Below is a listing. Quote from it, exactly, the lines from the one containing "With harmonic transition-state" down to the one containing "With DFT (r2SCAN), we", both ends included, and nothing else.

BEGIN Exercise materials

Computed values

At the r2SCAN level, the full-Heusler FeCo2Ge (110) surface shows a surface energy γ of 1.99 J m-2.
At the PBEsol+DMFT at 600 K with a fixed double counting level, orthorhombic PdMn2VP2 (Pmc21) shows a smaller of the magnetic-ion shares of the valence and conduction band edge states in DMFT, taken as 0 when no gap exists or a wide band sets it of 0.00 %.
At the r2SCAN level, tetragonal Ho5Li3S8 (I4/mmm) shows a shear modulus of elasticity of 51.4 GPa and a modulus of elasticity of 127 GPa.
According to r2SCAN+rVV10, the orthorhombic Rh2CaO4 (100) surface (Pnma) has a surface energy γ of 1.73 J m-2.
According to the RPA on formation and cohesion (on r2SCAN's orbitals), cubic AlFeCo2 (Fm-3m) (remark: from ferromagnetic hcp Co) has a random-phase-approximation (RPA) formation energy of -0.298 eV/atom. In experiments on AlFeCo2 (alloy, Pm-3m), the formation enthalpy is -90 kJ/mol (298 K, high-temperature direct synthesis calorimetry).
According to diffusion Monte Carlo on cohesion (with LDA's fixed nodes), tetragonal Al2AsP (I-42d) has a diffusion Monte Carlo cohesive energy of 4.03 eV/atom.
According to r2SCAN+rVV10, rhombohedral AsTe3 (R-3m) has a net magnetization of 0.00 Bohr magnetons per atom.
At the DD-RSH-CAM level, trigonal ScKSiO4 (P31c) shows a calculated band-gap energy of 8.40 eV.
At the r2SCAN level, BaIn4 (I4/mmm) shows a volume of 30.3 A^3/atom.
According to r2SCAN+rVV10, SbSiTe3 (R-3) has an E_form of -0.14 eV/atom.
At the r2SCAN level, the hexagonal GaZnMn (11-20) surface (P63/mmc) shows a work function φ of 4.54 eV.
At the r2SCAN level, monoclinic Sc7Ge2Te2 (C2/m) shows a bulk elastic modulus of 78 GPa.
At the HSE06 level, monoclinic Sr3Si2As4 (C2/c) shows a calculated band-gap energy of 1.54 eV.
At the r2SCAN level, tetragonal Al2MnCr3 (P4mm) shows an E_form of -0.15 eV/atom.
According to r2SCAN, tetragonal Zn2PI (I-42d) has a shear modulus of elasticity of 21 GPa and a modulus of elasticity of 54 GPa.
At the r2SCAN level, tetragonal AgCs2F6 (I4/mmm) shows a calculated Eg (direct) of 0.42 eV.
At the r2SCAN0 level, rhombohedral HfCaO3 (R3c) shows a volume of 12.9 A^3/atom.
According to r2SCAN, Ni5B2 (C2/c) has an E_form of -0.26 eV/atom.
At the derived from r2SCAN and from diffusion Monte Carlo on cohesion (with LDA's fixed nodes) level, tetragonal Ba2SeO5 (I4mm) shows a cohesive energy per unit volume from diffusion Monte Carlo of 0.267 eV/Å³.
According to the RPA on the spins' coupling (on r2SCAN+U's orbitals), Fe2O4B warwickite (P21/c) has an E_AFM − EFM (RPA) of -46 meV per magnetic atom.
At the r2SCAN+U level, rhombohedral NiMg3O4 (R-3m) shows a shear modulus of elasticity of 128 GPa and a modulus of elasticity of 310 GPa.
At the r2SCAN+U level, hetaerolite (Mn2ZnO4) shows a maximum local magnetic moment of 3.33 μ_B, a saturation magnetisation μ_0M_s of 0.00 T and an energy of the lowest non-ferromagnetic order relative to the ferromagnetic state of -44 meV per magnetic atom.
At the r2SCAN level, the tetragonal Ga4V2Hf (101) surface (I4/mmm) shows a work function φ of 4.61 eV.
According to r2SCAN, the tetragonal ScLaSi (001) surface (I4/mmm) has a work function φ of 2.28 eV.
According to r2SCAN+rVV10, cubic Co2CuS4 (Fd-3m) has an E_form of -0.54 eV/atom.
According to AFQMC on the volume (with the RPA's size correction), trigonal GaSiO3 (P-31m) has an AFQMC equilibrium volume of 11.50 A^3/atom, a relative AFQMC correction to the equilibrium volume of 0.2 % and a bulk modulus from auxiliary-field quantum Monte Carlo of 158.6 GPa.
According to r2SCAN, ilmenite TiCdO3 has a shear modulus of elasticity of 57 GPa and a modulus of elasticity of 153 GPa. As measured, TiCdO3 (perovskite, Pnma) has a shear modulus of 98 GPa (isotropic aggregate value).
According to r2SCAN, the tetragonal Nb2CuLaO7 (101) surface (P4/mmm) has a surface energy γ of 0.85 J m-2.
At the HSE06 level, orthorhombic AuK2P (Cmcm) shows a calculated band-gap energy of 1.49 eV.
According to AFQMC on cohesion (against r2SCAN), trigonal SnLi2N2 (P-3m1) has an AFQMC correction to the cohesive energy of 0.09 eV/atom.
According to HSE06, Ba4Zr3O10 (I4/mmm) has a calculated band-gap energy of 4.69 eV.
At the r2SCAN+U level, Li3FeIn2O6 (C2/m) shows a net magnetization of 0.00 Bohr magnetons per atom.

END Exercise materials
BEGIN Exercise materials

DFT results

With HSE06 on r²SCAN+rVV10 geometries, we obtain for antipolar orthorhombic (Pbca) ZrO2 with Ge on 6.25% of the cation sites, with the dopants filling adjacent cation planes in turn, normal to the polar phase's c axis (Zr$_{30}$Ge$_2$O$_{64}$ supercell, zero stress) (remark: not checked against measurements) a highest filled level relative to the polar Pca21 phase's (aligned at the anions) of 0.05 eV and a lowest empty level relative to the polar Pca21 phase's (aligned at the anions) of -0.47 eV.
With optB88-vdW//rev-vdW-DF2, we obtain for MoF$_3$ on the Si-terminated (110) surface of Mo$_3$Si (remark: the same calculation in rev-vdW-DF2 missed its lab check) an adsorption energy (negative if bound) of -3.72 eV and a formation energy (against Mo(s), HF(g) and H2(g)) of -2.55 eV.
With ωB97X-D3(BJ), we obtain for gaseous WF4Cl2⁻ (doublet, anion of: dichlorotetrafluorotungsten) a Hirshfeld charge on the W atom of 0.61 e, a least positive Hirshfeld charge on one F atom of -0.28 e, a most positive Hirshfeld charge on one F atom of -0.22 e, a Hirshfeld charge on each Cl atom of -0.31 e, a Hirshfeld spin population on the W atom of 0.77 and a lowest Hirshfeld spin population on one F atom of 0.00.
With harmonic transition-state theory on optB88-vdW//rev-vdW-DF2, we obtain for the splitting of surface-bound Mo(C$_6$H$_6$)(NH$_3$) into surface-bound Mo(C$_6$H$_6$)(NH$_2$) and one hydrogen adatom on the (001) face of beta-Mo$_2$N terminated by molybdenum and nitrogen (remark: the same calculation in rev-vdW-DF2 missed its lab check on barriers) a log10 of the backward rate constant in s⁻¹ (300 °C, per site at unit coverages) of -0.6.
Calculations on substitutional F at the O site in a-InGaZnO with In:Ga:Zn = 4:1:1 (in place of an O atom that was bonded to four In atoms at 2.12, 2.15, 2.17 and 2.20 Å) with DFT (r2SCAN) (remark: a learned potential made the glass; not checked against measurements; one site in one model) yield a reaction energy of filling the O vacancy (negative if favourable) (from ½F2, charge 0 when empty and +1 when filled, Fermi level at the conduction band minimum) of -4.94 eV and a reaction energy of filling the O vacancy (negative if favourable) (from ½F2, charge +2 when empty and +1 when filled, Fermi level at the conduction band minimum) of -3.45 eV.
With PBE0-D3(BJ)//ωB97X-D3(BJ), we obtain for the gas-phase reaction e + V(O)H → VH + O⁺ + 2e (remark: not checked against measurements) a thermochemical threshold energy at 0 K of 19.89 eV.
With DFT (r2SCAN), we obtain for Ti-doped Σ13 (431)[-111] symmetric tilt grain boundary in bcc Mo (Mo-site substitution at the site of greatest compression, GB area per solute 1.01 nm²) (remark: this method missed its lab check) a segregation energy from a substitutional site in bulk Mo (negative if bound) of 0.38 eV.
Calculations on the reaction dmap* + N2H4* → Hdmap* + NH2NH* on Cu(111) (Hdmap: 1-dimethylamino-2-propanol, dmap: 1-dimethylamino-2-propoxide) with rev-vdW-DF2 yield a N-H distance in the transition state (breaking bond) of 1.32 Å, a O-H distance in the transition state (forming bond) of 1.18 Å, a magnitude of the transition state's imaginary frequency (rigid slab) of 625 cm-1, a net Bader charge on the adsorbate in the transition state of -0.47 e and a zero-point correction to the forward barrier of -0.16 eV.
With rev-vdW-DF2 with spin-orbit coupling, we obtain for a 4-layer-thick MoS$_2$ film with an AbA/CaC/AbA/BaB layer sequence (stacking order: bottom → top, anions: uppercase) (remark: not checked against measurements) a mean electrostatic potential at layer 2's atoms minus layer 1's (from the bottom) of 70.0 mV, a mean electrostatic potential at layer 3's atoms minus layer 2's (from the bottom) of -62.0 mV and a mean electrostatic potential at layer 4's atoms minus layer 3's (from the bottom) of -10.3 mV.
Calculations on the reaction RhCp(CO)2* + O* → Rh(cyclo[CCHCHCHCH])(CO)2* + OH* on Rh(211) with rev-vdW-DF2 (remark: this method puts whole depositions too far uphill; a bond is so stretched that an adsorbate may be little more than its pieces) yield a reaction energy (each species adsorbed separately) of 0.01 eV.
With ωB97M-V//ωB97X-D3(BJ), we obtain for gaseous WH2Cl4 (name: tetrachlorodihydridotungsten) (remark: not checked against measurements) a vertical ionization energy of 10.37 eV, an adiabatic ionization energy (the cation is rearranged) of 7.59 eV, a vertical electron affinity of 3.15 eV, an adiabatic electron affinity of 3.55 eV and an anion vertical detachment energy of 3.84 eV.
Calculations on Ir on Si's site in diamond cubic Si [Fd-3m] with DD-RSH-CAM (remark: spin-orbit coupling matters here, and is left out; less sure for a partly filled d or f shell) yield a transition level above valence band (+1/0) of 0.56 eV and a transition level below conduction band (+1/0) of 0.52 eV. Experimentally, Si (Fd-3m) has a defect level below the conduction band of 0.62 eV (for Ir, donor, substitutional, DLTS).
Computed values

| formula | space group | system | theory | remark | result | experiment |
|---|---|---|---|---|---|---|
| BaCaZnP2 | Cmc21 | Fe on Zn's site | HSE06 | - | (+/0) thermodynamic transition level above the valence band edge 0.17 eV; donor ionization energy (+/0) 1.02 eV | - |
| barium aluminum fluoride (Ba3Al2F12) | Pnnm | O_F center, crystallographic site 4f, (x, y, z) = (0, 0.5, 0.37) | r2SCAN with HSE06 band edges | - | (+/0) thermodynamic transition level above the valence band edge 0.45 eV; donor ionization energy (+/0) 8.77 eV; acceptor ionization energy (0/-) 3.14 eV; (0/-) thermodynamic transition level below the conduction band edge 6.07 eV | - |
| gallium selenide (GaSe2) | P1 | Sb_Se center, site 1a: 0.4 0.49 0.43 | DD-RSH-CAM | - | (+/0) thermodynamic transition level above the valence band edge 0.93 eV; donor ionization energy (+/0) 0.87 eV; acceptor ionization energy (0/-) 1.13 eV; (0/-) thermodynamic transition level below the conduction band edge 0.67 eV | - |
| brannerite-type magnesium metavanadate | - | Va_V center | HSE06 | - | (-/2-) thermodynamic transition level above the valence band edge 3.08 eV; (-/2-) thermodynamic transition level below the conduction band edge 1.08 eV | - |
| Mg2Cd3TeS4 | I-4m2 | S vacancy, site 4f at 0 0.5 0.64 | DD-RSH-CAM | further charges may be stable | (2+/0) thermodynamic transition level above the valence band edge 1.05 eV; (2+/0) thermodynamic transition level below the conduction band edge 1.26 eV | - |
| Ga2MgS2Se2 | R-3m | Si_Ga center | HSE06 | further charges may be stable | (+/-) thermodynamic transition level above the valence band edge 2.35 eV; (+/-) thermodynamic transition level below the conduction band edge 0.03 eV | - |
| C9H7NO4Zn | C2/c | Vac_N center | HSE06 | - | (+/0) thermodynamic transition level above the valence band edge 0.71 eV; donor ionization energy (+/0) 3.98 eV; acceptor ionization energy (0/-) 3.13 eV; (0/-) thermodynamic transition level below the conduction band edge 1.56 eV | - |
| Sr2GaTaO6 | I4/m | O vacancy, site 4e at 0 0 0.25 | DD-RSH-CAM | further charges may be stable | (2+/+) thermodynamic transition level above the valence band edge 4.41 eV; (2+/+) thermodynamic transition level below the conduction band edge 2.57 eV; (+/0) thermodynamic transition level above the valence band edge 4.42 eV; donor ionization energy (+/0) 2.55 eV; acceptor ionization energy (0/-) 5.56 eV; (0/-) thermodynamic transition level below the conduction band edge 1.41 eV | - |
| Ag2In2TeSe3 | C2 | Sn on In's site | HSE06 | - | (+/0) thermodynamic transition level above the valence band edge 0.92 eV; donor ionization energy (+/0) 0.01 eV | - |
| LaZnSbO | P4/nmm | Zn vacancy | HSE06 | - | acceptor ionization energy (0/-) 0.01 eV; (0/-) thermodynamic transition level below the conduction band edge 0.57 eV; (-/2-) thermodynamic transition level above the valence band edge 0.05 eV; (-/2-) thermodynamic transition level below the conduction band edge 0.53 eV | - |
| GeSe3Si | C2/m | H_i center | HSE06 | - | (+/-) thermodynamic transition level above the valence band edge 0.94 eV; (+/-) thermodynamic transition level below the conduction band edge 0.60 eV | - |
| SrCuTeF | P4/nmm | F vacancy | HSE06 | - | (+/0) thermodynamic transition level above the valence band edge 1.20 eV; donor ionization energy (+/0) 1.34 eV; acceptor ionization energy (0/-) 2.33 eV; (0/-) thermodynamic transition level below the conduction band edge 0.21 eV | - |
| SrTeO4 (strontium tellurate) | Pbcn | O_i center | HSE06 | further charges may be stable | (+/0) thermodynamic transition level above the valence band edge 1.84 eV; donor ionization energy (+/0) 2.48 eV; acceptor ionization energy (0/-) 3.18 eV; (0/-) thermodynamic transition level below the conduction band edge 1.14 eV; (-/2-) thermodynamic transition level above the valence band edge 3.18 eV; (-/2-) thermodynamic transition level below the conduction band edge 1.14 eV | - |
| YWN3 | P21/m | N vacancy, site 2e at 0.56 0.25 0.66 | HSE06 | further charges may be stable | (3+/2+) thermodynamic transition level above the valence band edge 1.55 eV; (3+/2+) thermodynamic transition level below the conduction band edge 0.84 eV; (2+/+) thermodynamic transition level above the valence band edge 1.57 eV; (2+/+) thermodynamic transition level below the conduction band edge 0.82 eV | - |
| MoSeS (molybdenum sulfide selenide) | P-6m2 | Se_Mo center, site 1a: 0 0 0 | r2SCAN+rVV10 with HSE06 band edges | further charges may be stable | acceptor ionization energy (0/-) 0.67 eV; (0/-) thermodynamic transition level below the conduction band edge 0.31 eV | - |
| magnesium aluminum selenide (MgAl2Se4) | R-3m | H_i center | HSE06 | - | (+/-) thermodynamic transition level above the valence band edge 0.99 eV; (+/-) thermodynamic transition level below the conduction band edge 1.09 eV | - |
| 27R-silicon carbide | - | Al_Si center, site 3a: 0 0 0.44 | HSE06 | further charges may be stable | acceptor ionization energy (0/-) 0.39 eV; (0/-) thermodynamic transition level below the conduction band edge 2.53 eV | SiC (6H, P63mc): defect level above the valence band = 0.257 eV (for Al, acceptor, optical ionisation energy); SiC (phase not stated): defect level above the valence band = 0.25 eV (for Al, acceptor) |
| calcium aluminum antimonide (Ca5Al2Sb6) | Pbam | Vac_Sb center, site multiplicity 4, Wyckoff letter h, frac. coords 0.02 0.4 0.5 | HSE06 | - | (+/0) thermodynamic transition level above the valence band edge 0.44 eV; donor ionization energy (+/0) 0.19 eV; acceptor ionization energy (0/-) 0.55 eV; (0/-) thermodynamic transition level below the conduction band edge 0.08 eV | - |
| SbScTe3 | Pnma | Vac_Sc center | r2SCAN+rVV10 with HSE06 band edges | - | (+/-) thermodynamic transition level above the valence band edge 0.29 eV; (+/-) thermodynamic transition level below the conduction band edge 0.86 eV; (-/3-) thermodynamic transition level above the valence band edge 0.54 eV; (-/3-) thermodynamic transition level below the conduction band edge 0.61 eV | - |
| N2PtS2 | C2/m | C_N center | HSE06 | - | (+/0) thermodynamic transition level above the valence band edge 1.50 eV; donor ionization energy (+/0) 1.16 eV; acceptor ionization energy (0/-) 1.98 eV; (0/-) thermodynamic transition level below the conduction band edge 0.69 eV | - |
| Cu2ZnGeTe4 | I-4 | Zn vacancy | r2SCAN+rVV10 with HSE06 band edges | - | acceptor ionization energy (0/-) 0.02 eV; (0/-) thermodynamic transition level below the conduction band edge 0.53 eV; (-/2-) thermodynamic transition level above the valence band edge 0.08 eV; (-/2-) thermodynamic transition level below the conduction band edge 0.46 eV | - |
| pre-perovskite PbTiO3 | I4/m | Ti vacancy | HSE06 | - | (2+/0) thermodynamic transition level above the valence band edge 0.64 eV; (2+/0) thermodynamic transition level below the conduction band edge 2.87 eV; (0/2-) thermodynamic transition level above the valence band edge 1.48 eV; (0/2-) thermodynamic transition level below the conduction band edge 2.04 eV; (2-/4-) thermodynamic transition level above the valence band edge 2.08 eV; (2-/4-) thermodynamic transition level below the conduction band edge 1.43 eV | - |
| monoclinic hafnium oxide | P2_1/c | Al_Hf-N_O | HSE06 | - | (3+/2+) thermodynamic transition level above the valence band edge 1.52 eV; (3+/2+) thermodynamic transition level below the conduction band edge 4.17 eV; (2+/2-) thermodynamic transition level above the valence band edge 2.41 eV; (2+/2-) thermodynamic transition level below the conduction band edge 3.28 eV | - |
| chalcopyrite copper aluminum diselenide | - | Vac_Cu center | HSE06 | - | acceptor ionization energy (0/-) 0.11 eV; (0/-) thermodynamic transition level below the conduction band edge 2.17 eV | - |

END Exercise materials

**Exercise solution**
With harmonic transition-state theory on optB88-vdW//rev-vdW-DF2, we obtain for the splitting of surface-bound Mo(C$_6$H$_6$)(NH$_3$) into surface-bound Mo(C$_6$H$_6$)(NH$_2$) and one hydrogen adatom on the (001) face of beta-Mo$_2$N terminated by molybdenum and nitrogen (remark: the same calculation in rev-vdW-DF2 missed its lab check on barriers) a log10 of the backward rate constant in s⁻¹ (300 °C, per site at unit coverages) of -0.6.
Calculations on substitutional F at the O site in a-InGaZnO with In:Ga:Zn = 4:1:1 (in place of an O atom that was bonded to four In atoms at 2.12, 2.15, 2.17 and 2.20 Å) with DFT (r2SCAN) (remark: a learned potential made the glass; not checked against measurements; one site in one model) yield a reaction energy of filling the O vacancy (negative if favourable) (from ½F2, charge 0 when empty and +1 when filled, Fermi level at the conduction band minimum) of -4.94 eV and a reaction energy of filling the O vacancy (negative if favourable) (from ½F2, charge +2 when empty and +1 when filled, Fermi level at the conduction band minimum) of -3.45 eV.
With PBE0-D3(BJ)//ωB97X-D3(BJ), we obtain for the gas-phase reaction e + V(O)H → VH + O⁺ + 2e (remark: not checked against measurements) a thermochemical threshold energy at 0 K of 19.89 eV.
With DFT (r2SCAN), we obtain for Ti-doped Σ13 (431)[-111] symmetric tilt grain boundary in bcc Mo (Mo-site substitution at the site of greatest compression, GB area per solute 1.01 nm²) (remark: this method missed its lab check) a segregation energy from a substitutional site in bulk Mo (negative if bound) of 0.38 eV.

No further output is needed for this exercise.